- EXERCISE -
In the article on Mr Selfridge, which new rival does Selfridge try to compete against when he decides to cut prices in the show? Please give the name.

- STUDY TEXT -
▬▬▬
I'm referring to the guilty pleasure that is ITV1's recent hit series Mr Selfridge. Gasp if you will, but it's the first costume drama I've watched from start to finish - no, haven't seen Downtown Abbey or Mad Men. The thing about historically-inspired series, with their extended broadcast duration compared to films, can be exceptional educational tools. Especially for youngsters or people who are unfamiliar with the basics of history - which is probably most of the population.
|"One day offer only ladies, every item is free!"|
Although prone to a bit of over-embellishment (the facts more so than the frocks), a good period drama can effectively inspire untapped generations to wonder how our present is shaped by our past- a priceless effect. And with TV being the most talked about subject on Twitter, it's officially the most entertaining way to get an education, even you might need fact-checking afterwards. While I eagerly await for season two (filming starts in April, as let slip by 'Lady May' Katherine Kelly on Twitter last Sunday), here's what I enlightened.
Harry Selfridge is credited for transforming the way the British shopped in Edwardian times (when the department store was still a new concept), by introducing retailing 'radical' ideas from the US. As unthinkable as it now sounds, until then shopping was for necessity rather than pleasure or fashion; the decadent reserve of the upper-class trophy-wives. "It is good to shop, isn't it?" asks a housewife, as if it were some vulgar, blasphemous act. However, the thought of the contemporary saying 'shop-'till-you-drop' might just have had a literal effect on some prudent Edwardians.
Several changes were revolutionary, primarily allowing the customer to conveniently access a wide variety of goods under one roof. To browse, try before you buy items off the rail, for example - versus products sold behind the counter. If you wanted a new dress, it would have taken weeks for multiple fittings and production. Think about that next time ASOS' homepage takes longer than five seconds to load.
We have Selfridge to be thankful for sales - penny sales, early-bird discounts and the all-important mid-season sales. It's the most effective marketing, stock-shifting trick in the book, from Poundland to Harvey Nichols. Realising not everyone could afford the premium price tag, Selfridge introduced sales to attract customers across all markets. In the show staff's jaws literally drop when he decides to cut prices (unheard of for high-end retailers) in a bid to compete against new rival Woolworths, ironically a discount store opened by his old American friend.
▬▬▬
- DATA SECTION -

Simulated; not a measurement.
{"formula": "La2Si2O7", "space_group": "P1", "property": "infrared spectrum", "method": {"name": "r²SCAN, from the harmonic vibrations at Γ and the Born charges", "program": "dft", "known_error": "In our tests of r²SCAN on 200 measured infrared and Raman lines of 41 crystals, half of the frequencies were within 1.6% and nine in ten within 7%, soft ones worst, but no intensity was compared with a measurement."}, "notes": ["By symmetry, the optical modes are 63A, seen in both Raman and infrared spectra.", "Only a few kinds of bond are examined in naming a mode's motion, so it may also stretch others.", "The lines are at their harmonic, transverse frequencies. Stability away from Γ wasn't calculated. Intensities are areas, averaged over directions and for a mole of the formula as it's written. A relative one has the largest as 100. Only the main shares of the kinetic energy are given.", "The remaining notes are on the crystal's structure and ground state.", "The gap in r²SCAN is typically 20 to 30% too narrow, by our tests."], "caution": "Some of these results are doubtful; see the notes after them.", "structure": {"cell": {"a": 6.768, "b": 6.952, "c": 6.988, "alpha": 63.68, "beta": 88.03, "gamma": 88.82}, "sites": [["La", "1a", 0, 0, 0], ["La", "1a", 0.0624, 0.5271, 0.481], ["La", "1a", 0.3081, 0.003, 0.4921], ["La", "1a", 0.5745, 0.4412, 0.8538], ["Si", "1a", 0.1111, 0.4818, 0.9661], ["Si", "1a", 0.4614, 0.8725, 0.0539], ["Si", "1a", 0.5766, 0.4371, 0.3561], ["Si", "1a", 0.8082, 0.0183, 0.497], ["O", "1a", 0.0267, 0.6077, 0.0987], ["O", "1a", 0.2397, 0.6227, 0.7421], ["O", "1a", 0.2565, 0.2794, 0.0967], ["O", "1a", 0.3138, 0.9631, 0.857], ["O", "1a", 0.3205, 0.8202, 0.2652], ["O", "1a", 0.3667, 0.3552, 0.4779], ["O", "1a", 0.5556, 0.6257, 0.107], ["O", "1a", 0.6385, 0.0407, 0.01], ["O", "1a", 0.6437, 0.8488, 0.6441], ["O", "1a", 0.6755, 0.2317, 0.3233], ["O", "1a", 0.7085, 0.5079, 0.4982], ["O", "1a", 0.9316, 0.3906, 0.874], ["O", "1a", 0.9541, 0.9165, 0.3747], ["O", "1a", 0.9636, 0.1155, 0.6073]], "relaxed_in": "r²SCAN", "starting_structure": "a guess, made by putting other elements into another crystal's structure, and relaxing or resizing it with learned potentials"}, "values": {"infrared_active_lines": 63, "strongest_line_cm-1": 964, "its_intensity_km_per_mol": 697, "total_intensity_km_per_mol": 9115, "highest_polar_longitudinal_frequency_cm-1": 1060, "lines": [{"frequency_cm-1": 51, "symmetry": "A", "relative_intensity": 2, "raman_active": true, "kinetic_energy": "La 82%"}, {"frequency_cm-1": 71, "symmetry": "A", "relative_intensity": 2, "raman_active": true, "kinetic_energy": "La 79%, O 17%"}, {"frequency_cm-1": 90, "symmetry": "A", "relative_intensity": 0, "raman_active": true, "kinetic_energy": "La 90%"}, {"frequency_cm-1": 102, "symmetry": "A", "relative_intensity": 3, "raman_active": true, "kinetic_energy": "La 84%"}, {"frequency_cm-1": 107, "symmetry": "A", "relative_intensity": 6, "raman_active": true, "kinetic_energy": "La 79%"}, {"frequency_cm-1": 121, "symmetry": "A", "relative_intensity": 14, "raman_active": true, "kinetic_energy": "La 66%, O 25%"}, {"frequency_cm-1": 126, "symmetry": "A", "relative_intensity": 0, "raman_active": true, "kinetic_energy": "La 75%, O 17%"}, {"frequency_cm-1": 140, "symmetry": "A", "relative_intensity": 8, "raman_active": true, "kinetic_energy": "La 65%, O 23%"}, {"frequency_cm-1": 143, "symmetry": "A", "relative_intensity": 3, "raman_active": true, "kinetic_energy": "O 47%, La 39%"}, {"frequency_cm-1": 160, "symmetry": "A", "relative_intensity": 7, "raman_active": true, "kinetic_energy": "La 46%, O 43%"}, {"frequency_cm-1": 167, "symmetry": "A", "relative_intensity": 12, "raman_active": true, "kinetic_energy": "O 58%, La 31%"}, {"frequency_cm-1": 175, "symmetry": "A", "relative_intensity": 21, "raman_active": true, "kinetic_energy": "O 74%, La 20%"}, {"frequency_cm-1": 183, "symmetry": "A", "relative_intensity": 55, "raman_active": true, "kinetic_energy": "O 64%, La 26%", "motion": "stretches La–O"}, {"frequency_cm-1": 189, "symmetry": "A", "relative_intensity": 10, "raman_active": true, "kinetic_energy": "O 58%, La 36%"}, {"frequency_cm-1": 194, "symmetry": "A", "relative_intensity": 15, "raman_active": true, "kinetic_energy": "O 74%, Si 16%"}, {"frequency_cm-1": 206, "symmetry": "A", "relative_intensity": 9, "raman_active": true, "kinetic_energy": "O 71%, La 22%", "motion": "bends Si₃O₁₀ groups"}, {"frequency_cm-1": 208, "symmetry": "A", "relative_intensity": 18, "raman_active": true, "kinetic_energy": "O 71%, Si 18%"}, {"frequency_cm-1": 212, "symmetry": "A", "relative_intensity": 28, "raman_active": true, "kinetic_energy": "O 67%, La 20%", "motion": "stretches La–O"}, {"frequency_cm-1": 214, "symmetry": "A", "relative_intensity": 11, "raman_active": true, "kinetic_energy": "O 69%, La 18%", "motion": "stretches La–O"}, {"frequency_cm-1": 220, "symmetry": "A", "relative_intensity": 19, "raman_active": true, "kinetic_energy": "O 67%, La 17%, Si 16%", "motion": "stretches La–O"}, {"frequency_cm-1": 225, "symmetry": "A", "relative_intensity": 10, "raman_active": true, "kinetic_energy": "O 63%, La 20%, Si 17%", "motion": "stretches La–O"}, {"frequency_cm-1": 236, "symmetry": "A", "relative_intensity": 2, "raman_active": true, "kinetic_energy": "O 85%", "motion": "stretches La–O"}, {"frequency_cm-1": 245, "symmetry": "A", "relative_intensity": 8, "raman_active": true, "kinetic_energy": "O 89%", "motion": "turns SiO₄ groups"}, {"frequency_cm-1": 247, "symmetry": "A", "relative_intensity": 31, "raman_active": true, "kinetic_energy": "O 76%", "motion": "stretches La–O"}, {"frequency_cm-1": 263, "symmetry": "A", "relative_intensity": 15, "raman_active": true, "kinetic_energy": "O 85%", "motion": "stretches La–O"}, {"frequency_cm-1": 273, "symmetry": "A", "relative_intensity": 5, "raman_active": true, "kinetic_energy": "O 76%", "motion": "bends Si₃O₁₀ groups"}, {"frequency_cm-1": 278, "symmetry": "A", "relative_intensity": 4, "raman_active": true, "kinetic_energy": "O 82%", "motion": "bends Si₃O₁₀ groups"}, {"frequency_cm-1": 282, "symmetry": "A", "relative_intensity": 5, "raman_active": true, "kinetic_energy": "O 74%, Si 21%", "motion": "bends Si₃O₁₀ groups"}, {"frequency_cm-1": 323, "symmetry": "A", "relative_intensity": 5, "raman_active": true, "kinetic_energy": "O 89%", "motion": "bends Si₃O₁₀ groups"}, {"frequency_cm-1": 330, "symmetry": "A", "relative_intensity": 2, "raman_active": true, "kinetic_energy": "O 92%", "motion": "bends Si₃O₁₀ groups"}, {"frequency_cm-1": 352, "symmetry": "A", "relative_intensity": 1, "raman_active": true, "kinetic_energy": "O 86%", "motion": "bends Si₃O₁₀ groups"}, {"frequency_cm-1": 363, "symmetry": "A", "relative_intensity": 6, "raman_active": true, "kinetic_energy": "O 78%, Si 20%", "motion": "bends Si₃O₁₀ groups"}, {"frequency_cm-1": 383, "symmetry": "A", "relative_intensity": 0, "raman_active": true, "kinetic_energy": "O 95%", "motion": "bends Si₃O₁₀ groups"}, {"frequency_cm-1": 398, "symmetry": "A", "relative_intensity": 6, "raman_active": true, "kinetic_energy": "O 90%", "motion": "bends SiO₄ groups"}, {"frequency_cm-1": 414, "symmetry": "A", "relative_intensity": 23, "raman_active": true, "kinetic_energy": "O 79%, Si 19%", "motion": "bends Si₃O₁₀ groups"}, {"frequency_cm-1": 423, "symmetry": "A", "relative_intensity": 22, "raman_active": true, "kinetic_energy": "O 78%, Si 21%", "motion": "bends Si₃O₁₀ groups"}, {"frequency_cm-1": 435, "symmetry": "A", "relative_intensity": 37, "raman_active": true, "kinetic_energy": "O 81%, Si 18%", "motion": "bends Si₃O₁₀ groups"}, {"frequency_cm-1": 460, "symmetry": "A", "relative_intensity": 2, "raman_active": true, "kinetic_energy": "O 82%, Si 17%", "motion": "bends Si₃O₁₀ groups"}, {"frequency_cm-1": 480, "symmetry": "A", "relative_intensity": 24, "raman_active": true, "kinetic_energy": "O 78%, Si 21%", "motion": "bends Si₃O₁₀ groups"}, {"frequency_cm-1": 482, "symmetry": "A", "relative_intensity": 21, "raman_active": true, "kinetic_energy": "O 81%, Si 18%", "motion": "bends Si₃O₁₀ groups"}, {"frequency_cm-1": 493, "symmetry": "A", "relative_intensity": 22, "raman_active": true, "kinetic_energy": "O 79%, Si 20%", "motion": "bends SiO₄ groups"}, {"frequency_cm-1": 509, "symmetry": "A", "relative_intensity": 17, "raman_active": true, "kinetic_energy": "O 76%, Si 24%", "motion": "bends Si₃O₁₀ groups"}, {"frequency_cm-1": 518, "symmetry": "A", "relative_intensity": 1, "raman_active": true, "kinetic_energy": "O 80%, Si 19%", "motion": "bends Si₃O₁₀ groups"}, {"frequency_cm-1": 524, "symmetry": "A", "relative_intensity": 3, "raman_active": true, "kinetic_energy": "O 70%, Si 29%", "motion": "bends Si₃O₁₀ groups"}, {"frequency_cm-1": 532, "symmetry": "A", "relative_intensity": 12, "raman_active": true, "kinetic_energy": "O 74%, Si 25%", "motion": "bends SiO₄ groups"}, {"frequency_cm-1": 539, "symmetry": "A", "relative_intensity": 1, "raman_active": true, "kinetic_energy": "O 76%, Si 23%", "motion": "bends SiO₄ groups"}, {"frequency_cm-1": 563, "symmetry": "A", "relative_intensity": 4, "raman_active": true, "kinetic_energy": "O 80%, Si 19%", "motion": "bends Si₃O₁₀ groups"}, {"frequency_cm-1": 659, "symmetry": "A", "relative_intensity": 17, "raman_active": true, "kinetic_energy": "Si 55%, O 44%", "motion": "stretches Si–O"}, {"frequency_cm-1": 699, "symmetry": "A", "relative_intensity": 32, "raman_active": true, "kinetic_energy": "O 64%, Si 36%", "motion": "stretches Si–O symmetrically"}, {"frequency_cm-1": 814, "symmetry": "A", "relative_intensity": 69, "raman_active": true, "kinetic_energy": "O 73%, Si 27%", "motion": "stretches Si–O"}, {"frequency_cm-1": 818, "symmetry": "A", "relative_intensity": 85, "raman_active": true, "kinetic_energy": "O 64%, Si 36%", "motion": "stretches Si–O antisymmetrically"}, {"frequency_cm-1": 832, "symmetry": "A", "relative_intensity": 35, "raman_active": true, "kinetic_energy": "O 88%", "motion": "stretches Si–O"}, {"frequency_cm-1": 846, "symmetry": "A", "relative_intensity": 88, "raman_active": true, "kinetic_energy": "O 72%, Si 28%", "motion": "stretches Si–O"}, {"frequency_cm-1": 880, "symmetry": "A", "relative_intensity": 21, "raman_active": true, "kinetic_energy": "O 76%, Si 24%", "motion": "stretches Si–O"}, {"frequency_cm-1": 885, "symmetry": "A", "relative_intensity": 67, "raman_active": true, "kinetic_energy": "O 63%, Si 37%", "motion": "stretches Si–O antisymmetrically"}, {"frequency_cm-1": 897, "symmetry": "A", "relative_intensity": 38, "raman_active": true, "kinetic_energy": "O 78%, Si 21%", "motion": "stretches Si–O antisymmetrically"}, {"frequency_cm-1": 909, "symmetry": "A", "relative_intensity": 17, "raman_active": true, "kinetic_energy": "O 81%, Si 19%", "motion": "stretches Si–O"}, {"frequency_cm-1": 933, "symmetry": "A", "relative_intensity": 49, "raman_active": true, "kinetic_energy": "O 62%, Si 38%", "motion": "stretches Si–O"}, {"frequency_cm-1": 941, "symmetry": "A", "relative_intensity": 27, "raman_active": true, "kinetic_energy": "O 59%, Si 41%", "motion": "stretches Si–O antisymmetrically"}, {"frequency_cm-1": 947, "symmetry": "A", "relative_intensity": 64, "raman_active": true, "kinetic_energy": "O 54%, Si 46%", "motion": "stretches Si–O antisymmetrically"}, {"frequency_cm-1": 964, "symmetry": "A", "relative_intensity": 100, "raman_active": true, "kinetic_energy": "O 56%, Si 43%", "motion": "stretches Si–O antisymmetrically"}, {"frequency_cm-1": 982, "symmetry": "A", "relative_intensity": 6, "raman_active": true, "kinetic_energy": "O 60%, Si 40%", "motion": "stretches Si–O"}, {"frequency_cm-1": 1002, "symmetry": "A", "relative_intensity": 59, "raman_active": true, "kinetic_energy": "O 60%, Si 40%", "motion": "stretches Si–O"}]}, "ground_state": {"method": "r²SCAN", "program": "dft", "energy_above_hull_meV_per_atom": 18, "magnetic_order": "none"}, "notes_on_the_results": {"notes": ["The second strongest line, at 846 cm⁻¹, is 88% as strong as the strongest, so a small error could make them change places.", "The Born charges, as means over directions and each element's atoms, are 4.10 for La, 3.29 for Si and −2.11 for O. A line's dipole needn't follow from the mean Born charges, since their principal values run from −3.11 to −1.22 for O.", "The remaining notes are on the crystal's structure and ground state.", "The crystal lies 18 meV per atom above another structure of this formula, in space group P4_1."]}, "run_times": {"this_property": ["r²SCAN DFPT Γ-point phonons, permittivity and Born charges with their ground state (22 atoms, 36 k-points, further k-points of its own for the field's response): 75 s on 16 vCPUs (AMD EPYC)."]}}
▬▬▬
- SOLUTION FOR THIS EXERCISE -
Woolworths